The C preprocessor is the most abused feature of any C compiler, and we will exploit it further. The C preprocessor language has its own type of conditions: '#if cond'. If the condition is not met, that part of the code is discarded at the preprocessing phase. (A typical use is to check for architecture specific features.) But we can use it as follows: ----------------------------[ preprocessor_code.c ]----------------------------
#if 0
# This code will be discarded by the C preprocessor (because 0 will always be
# False), but it can be interpreted by bash without errors because '#' is a
# valid comment and 'exit 0' will end the script before the interpreter starts
# parsing the C code.
echo "I'm bash";
exit 0;
#else
#include <stdio.h>
int main () { printf ("I'm C\n"); return 0; }
#endif
------------------------------------------------------------------------------- If we compile 'preprocessor_code.c', it should create a valid binary.
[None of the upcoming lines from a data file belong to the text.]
Computed properties of Hf2ScCu3Al6 (C2/m)

This crystal was modelled from HfCuAl2 (P4/mmm) by replacing 33.3% of the Hf by Sc in an ordered pattern.

How was it computed?
The geometry is from r2SCAN (500 eV cutoff) under symmetry constraints. Values from the hybrid HSE06 and PBEsol follow a separate relaxation.

Computing times, on virtual CPUs of a shared AMD EPYC server
Method | k-points | One run
r2SCAN | 6×6×4 | 74 s on 1 CPU
PBEsol | 6×6×4 | 51 s on 1 CPU
r2SCAN+SOC | 6×6×4 | 88 s on 2 CPUs
HSE06 | 6×6×4 | 60 s on 6 CPUs
One run is the wall time to compute the 12-atom cell from scratch, at fixed geometry with those k-points, plus any analysis of its bands, orbitals and charges, which differs between methods.

HSE06 tends to make a metal's bands too wide and its moments too large, so a GGA is often nearer to measurement. The density of states is a broadened average over interpolated bands, and can be 20% or more from the value at the Fermi level itself.

What does the calculation predict?
Property | r2SCAN | HSE06 | PBEsol
Formation energy (eV/atom) | −0.389 | −0.390 | −0.375
Volume per atom (Å³) | 15.93 | 16.22 | 15.72
Bulk modulus (GPa) | n/a | n/a | 115
Density of states within 0.4 eV of E_F (states/eV per atom) | 0.37 | 0.30 | 0.41
Shear modulus (GPa) | n/a | n/a | 77

It has no band gap in r2SCAN. It has none in HSE06 either.

What is known of its stability?
At 0 K, r2SCAN finds no imaginary vibration at the zone centre. Its r2SCAN energy of mixing from HfCuAl2 and ScCuAl2 in the P4/mmm structure is −3 meV/atom.

Where are the atoms?
The crystal is monoclinic (C2/m). Its primitive cell in extended XYZ format, in Å:
12
Lattice="3.9996 -0.0042 3.9683 -0.0042 3.9996 3.9683 -4.0097 -4.0097 3.9829" pbc="T T T"
Al -0.002 2 1.984
Al -0.007 1.99 5.956
Al -0.008 -2.004 5.964
Al 2 -0.002 1.984
Al 1.99 -0.007 5.956
Al -2.004 -0.008 5.964
Cu -2.006 -2.006 3.974
Cu 1.998 1.998 3.968
Cu 1.992 1.992 7.946
Sc 0 0 0
Hf -0.004 -0.004 3.957
Hf -0.01 -0.01 7.962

Tetragonal Y4Ag3Zn from first principles

The starting structure is a calculated one from the Alexandria database (agm005924695).

Method
The geometry is from r2SCAN (our DFT code, 500 eV cutoff) under symmetry constraints. Single-point runs followed with the hybrid HSE06 (our DFT code). Values from PBEsol (our DFT code) and the machine-learned potential PET-OMat-S follow a separate relaxation.

Computing times, on virtual CPUs of a shared AMD EPYC server
Method | k-points | One run
r2SCAN (our DFT code) | 10×10×3 | 51 s on 1 CPU
r2SCAN (VASP) | 10×10×3 | not given
PBEsol (our DFT code) | 10×10×3 | 38 s on 1 CPU
r2SCAN+D3(BJ) (our DFT code) | 10×10×3 | 74 s on 1 CPU
HSE06 (our DFT code) | 10×10×3 | 47 s on 8 CPUs
HISS (our DFT code) | 10×10×3 | 37 s on 8 CPUs
PET-OMat-S | n/a | under 1 s on 1 CPU
One run is the wall time to compute the 8-atom cell from scratch, at fixed geometry with those k-points, plus any analysis of its bands, orbitals and charges, which differs between methods.

HSE06 tends to make a metal's bands too wide and its moments too large, so a GGA is often nearer to measurement. The density of states is a broadened average over interpolated bands, and can be 20% or more from the value at the Fermi level itself.

Structure
The crystal is tetragonal (P4/mmm). Its primitive cell in POSCAR format:
Y4Ag3Zn
1.0
3.6163 0 0
0 3.6163 0
0 0 14.377
Zn Y Ag
1 4 3
Direct
0.5 0.5 0.5
0 0 0.1262
0 0 0.8738
0 0 0.3795
0 0 0.6205
0.5 0.5 0
0.5 0.5 0.2533
0.5 0.5 0.7467

Stability
At 0 K, PBEsol finds no imaginary vibration at the zone centre.

Properties
Formation energy (eV/atom): r2SCAN gives −0.360, PBEsol gives −0.353, PET-OMat-S gives −0.361
Volume per atom (Å³): r2SCAN gives 23.50, PBEsol gives 22.67, PET-OMat-S gives 23.83
Bulk modulus (GPa): PBEsol gives 74, PET-OMat-S gives 63
Density of states at E_F (states/eV per atom): r2SCAN gives 0.63, HSE06 gives 0.54, PBEsol gives 0.71
Highest phonon at Γ (cm⁻¹): PBEsol gives 159, PET-OMat-S gives 142

It has no band gap in r2SCAN. It has none in HSE06 or HISS either.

Also if we set the executable flag on 'preprocessor_code.c' and then execute it, we should get a valid result: -----------------------------------[ code ]------------------------------------
$ chmod 755 preprocessor_code.c
$ ./preprocessor_code.c
I'm bash

$ gcc preprocessor_code.c -o preprocessor_code
$ ./preprocessor_code
I'm C
------------------------------------------------------------------------------- Now imagine that we can build a binary and execute it whenever we execute our source file (and yes, that sounds pretty weird). We can also check if a source code file is newer than a binary and only then build it. And we can add some debug features when some ENV is set, e.g. executing a binary by 'strace'.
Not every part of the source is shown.